I'm Sorry, I'm Tired, and I'm Hungry

So, I missed yesterday's post, and now I don't really remember much that happened yesterday, except for the important things. But I've gotten permission to talk about one of the events, so I shall.

I was bored during lunch yesterday, and so I went up to a friend and acquaintance, whom I shall refer to as R and S. So, R was telling me about how this fucking prick in one of her classes is always making crude and mean jokes about her body in this class. I mean, physically, she's attractive, that's obvious, but her personality is what is more attractive, and if that prick can't see that, well he can go rot in hell. I can guarantee all of you that R is fucking awesome and you should all totally be friends with her and stuff! So at the time, I didn't really know how to respond, so I just sort of agreed with her that that sucked.

Fast forwarding a little bit to the evening, I looked back on this and started to get enraged. Like actually enraged. I wanted to go and beat the living shit out of this dude and make him regret ever being a jerk to my friend. I'm extremely loyal to my friends, maybe to a fault, but it's how I am. But this wasn't to a fault, this was me being royally pissed off. I cherish the friends I have, respect them, and want to protect them however I can, even if they don't need it.

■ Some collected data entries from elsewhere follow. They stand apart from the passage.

Estimated by a model fitted to DFT

NiSi(001) on top of YMg(100) was studied in surrogate r2SCAN+rVV10, where its work of separation equals 3.37 J m-2. Within surrogate r2SCAN+rVV10, MgPd(100) on top of Rh(110) is found to have a work of separation of 3.43 J m-2. ZnSe(110) on top of TiS3(10-1) was studied in surrogate r2SCAN+rVV10, where its work of separation equals 0.27 J m-2. Within surrogate r2SCAN+rVV10, P21/m Nb2Se3(10-1) on I4/mmm MoSi2(001) is found to have a work of separation of 0.91 J m-2. HfN(100) on top of CuTe(001) was studied in surrogate r2SCAN+rVV10, where its work of separation equals 1.43 J m-2. Pm-3m LaZn(111) on P6/mmm MgB2(10-11) was studied in surrogate r2SCAN+rVV10, where its work of separation equals 2.56 J m-2. Within surrogate r2SCAN+rVV10, NbPd3(112) on top of K2SO4(100) (remark: this method failed a lab check: work of separation) is found to have a work of separation of 0.37 J m-2. Within surrogate r2SCAN+rVV10, an Al3Sc(111) coating on Ta-ended TaB2(0001) (remark: this method has passed no lab check, and failed one on pairs that react) is found to have a work of separation of 3.98 J m-2.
These notes report only estimates from a machine-learned model of what the named methods would give, not calculations or measurements. Some random noise has been added.

For Hf substituting for Ge directly beside the Y_Ge substitutional defect in germanium, the pair stabilization energy (energy saved by combining two neutral defects into a neutral complex) at the surrogate HSE06 level of theory is 2.6 eV.
Estimated dopant segregation energy (positive if the dopant prefers the semiconductor interior to every interface site) for the amorphous CaO/Si(001) interface with a single Ag interstitial (remark: an idealized interface; a learned potential made the glass) (surrogate r2SCAN): about -0.91 eV.
The binding energy (separated minus paired, all defects neutral) that surrogate HSE06 assigns to vanadium at an interstitial site and the Ni_i defect on neighbouring sites in BeO (P63mc) is 1.3 eV.
The surrogate r2SCAN+rVV10 value of the interfacial work of separation for the Nb(110)/Ta2C(01-11) (anti-CdI2 structure) junction incorporating 0.92 ML of C (remark: this method has passed no lab check, and failed one on pairs that react) is about 3.5 J/m².

Machine-learning estimates, not calculations

Compound	Symmetry	System	Theory	Remark	Result
monoclinic Ga2O3	-	Zr on Ga's site next to interstitial F	surrogate HSE06	-	binding energy with pair and constituents neutral 3.81 eV
rhombohedral LaAlO3	-	V_O-Cr_i complex	ML-HSE06	-	binding energy (positive if they attract) (v_O(0) + Cr_i(0) → v_O–Cr_i(0)) 1.12 eV
ZnTe	F-43m	Se on Te's site next to a vacancy of Zn	ML-HSE06	shallow levels aren't counted	ε(-1/-2) − E_V 0.52 eV
h-BN	-	one Ga atom in place of a host B atom with substitutional Cl on the N site as its nearest neighbour	estimated HSE06	-	binding energy of the pair in charge state +2 0.84 eV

Machine-learning estimates, not calculations

formula; theory; work of separation [J m⁻²]
Fd-3m Ca2Ta2O7(110) on R-3m RbSmO2(10-14); ML-predicted r2SCAN+rVV10; 0.9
Estimated by a model fitted to DFT

formula & functional & remark & W$_{sep}$ [J m-2] \\
\hline
Im-3m Fe(100) on Pm-3m TaIr3(111) & surrogate r²SCAN+rVV10 & - & 4.61 \\
nickel monosilicide (011) on a molybdenum monoboride (001) substrate & surrogate r²SCAN+rVV10 & - & 3.31 \\
Pnma CoB(001) on Im-3m V(110) & surrogate r²SCAN+rVV10 & - & 5.44 \\
P42/mnm TiO2(110) on Imma Zn2SnO4(100) [spinel (110)] & surrogate r²SCAN+rVV10 & - & 1.46 \\
rhenium(10$\bar{1}$1) on a monoclinic molybdenum dioxide (10$\bar{1}$) substrate & surrogate r²SCAN+rVV10 & - & 3.59 \\
TiIr$_3$(110) on a silicon carbide (110) [F$\bar{4}$3m] substrate & surrogate r²SCAN+rVV10 & this method failed a lab check: work of separation & 4.09 \\
titanium aluminide (101) on a CoSn(10$\bar{1}$0) substrate & surrogate r²SCAN+rVV10 & - & 3.1 \\
ruthenium(10$\bar{1}$0) on a Pt$_2$Si$_3$(10$\bar{1}$0) substrate & surrogate r²SCAN+rVV10 & - & 3.87 \\
P6/mmm LaGa2(0001) on P-3m1 Ni2In3(01-11) & surrogate r²SCAN+rVV10 & - & 2.02 \\
Pmmn RuB2(110) on P63/mcm Zr5Al3C(10-10) & surrogate r²SCAN+rVV10 & - & 4.1 \\
lanthanum bismuthide (100) on a praseodymium oxychloride (001) substrate & surrogate r²SCAN+rVV10 & this method failed a lab check: work of separation & 0.32 \\
FeNi$_3$(111) on a platinum(111) substrate & surrogate r²SCAN+rVV10 & - & 4.47 \\
chrome carbide (001) on a terbium nitride (100) substrate & surrogate r²SCAN+rVV10 & this method failed a lab check: work of separation & 2.86 \\
zirconium germanate (001) on a barium chloride (100) substrate & surrogate r²SCAN+rVV10 & - & 0.47 \\
bismuth(0001) on an Ag$_2$BaS$_2$(0001) substrate & surrogate r²SCAN+rVV10 & this method failed a lab check: work of separation & 0.63 \\
LaMg(110) on an aluminum diboride (10$\bar{1}$2) substrate & surrogate r²SCAN+rVV10 & - & 2.98 \\
LaCuO$_3$(01$\bar{1}$2) on a platinum(100) substrate & surrogate r²SCAN+rVV10 & - & 3.07 \\
lanthanum oxychloride (001) (matlockite type)/gold(001) interface & surrogate r²SCAN+rVV10 & this method failed a lab check: a work of adhesion's change between two substrates & 0.47 \\
cuprous oxide (111) on a calcium chromate (110) substrate & surrogate r²SCAN+rVV10 & - & 1.19 \\
Fm-3m NiSi2(111) on P63mc ZnO(0001)B & surrogate r²SCAN+rVV10 & this method failed a lab check: work of separation & 2.02 \\
scandium tantalate (11$\bar{1}$) on an yttrium nitride (100) substrate & surrogate r²SCAN+rVV10 & - & 1.42 \\
copper(111) on a bismuth(01$\bar{1}$5) substrate & surrogate r²SCAN+rVV10 & - & 1.49 \\
Ni$_3$Sn$_4$(001) on a diiridium phosphide (100) substrate & surrogate r²SCAN+rVV10 & - & 4.24 \\
fcc cobalt(110) on a Zr$_2$Ni(211) substrate & surrogate r²SCAN+rVV10 & - & 4.55 \\
trigonal lanthanum oxide (0001) on an yttrium niobate (010) substrate & surrogate r²SCAN+rVV10 & - & 1.43 \\
Ga$_2$AsP(112) [zincblende (110)] on a strontium pyroniobate (010) substrate & surrogate r²SCAN+rVV10 & - & 0.85 \\
lutetium(0001) on a cobalt monoboride (001) substrate & surrogate r²SCAN+rVV10 & - & 4.45 \\
P21/c Bi2O3(010) on I4/mmm RbAgO(110) & surrogate r²SCAN+rVV10 & - & 0.52 \\
cesium(100) on a barium calcium tungstate (110) substrate & surrogate r²SCAN+rVV10 & this method failed a lab check: work of separation & 0.72 \\
Pb(111) on Mo-ended Mo3Si(001) (A15 structure) & surrogate r²SCAN+rVV10 & this method has passed no lab check, and failed one on pairs that react & 2.13 \\
niobium carbide (001) (rock salt type)/calcium(111) interface & surrogate r²SCAN+rVV10 & this method has passed no lab check, and failed one on pairs that react & 1.88 \\
tungsten diboride (0001) on a silver pertechnetate (101) substrate & surrogate r²SCAN+rVV10 & this method failed a lab check: work of separation & 3.51 \\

I don't have a younger sibling, I am the youngest in my sibling group, but if I did, I think the protectiveness I have for some of my friends, including R, would be that of an older brother. I think I explained that correctly. I don't want to see my friends hurt. So I told her that I really wanted to beat the shit out of the dude, and she told me that she was gonna file a report against him since he's sexually harassing her. I hope he gets expelled, fucking human scum. So yeah, R is a really cool person, you all should totally be her friends if you ever meet her! Not that you know who she is, of course :)

So yeah, yesterday was interesting, but again, I don't really remember much.

ON TO TODAY!

Today was tiring. Still is tiring. Fallout 4 came out today, woo! But I can't play it yet cause my dad has been playing it. I will tomorrow.

I actually didn't fall asleep until late into 1AM last night, so today I was left very tired and grumpy. I just wanted to sleep, in fact I did fall asleep a few times, but at very inopportune times. Like just as the bus was arriving at the school, or while we were being given instructions in 3rd. I was also really hungry, which didn't help. I hadn't had any money for lunch, and so I went hungry for a few hours. But when I got home, after leaf blowing the driveway, I went inside, grabbed two packets of poptarts, and went upstairs to eat both of them and fall asleep.

Nothing truly exciting happened today, other than riding home. The bus ride home, hmm. Well, I sat next to C, as per usual, and sort of talked to her for a bit, but I didn't really know how to conduct myself today. I didn't know what to do or what to talk about. Then the people around me, including her, started up in a category game where they shouted what they could about the category, like colors or types of drinks. I tried to be silly and make her laugh or something, but I sort of failed at that. Sometimes I really just don't know what to do with myself, so I just listened to the music I had playing and sung along softly under my breath at times in which a song I liked came on, usually love songs.

I really like love songs. I'm a hopeful romantic. Notice how I didn't say 'hopeless romantic'. Well that's because I'm actually hopeful that I will find a meaningful relationship one day. Maybe it will be with C, maybe it will be far in my future, but all I can do is hope right now. I've read a lot about various aspies in their marriages, a few from the Aspies POV, but mostly from the NT partners POV, and it makes me wonder if we can actually have a successful relationship and marriage with NTs. I obviously won't know the answer to that for many years, but it's something I rarely contemplate.

That's all for tonight, I'll see y'all tomorrow, Alex out!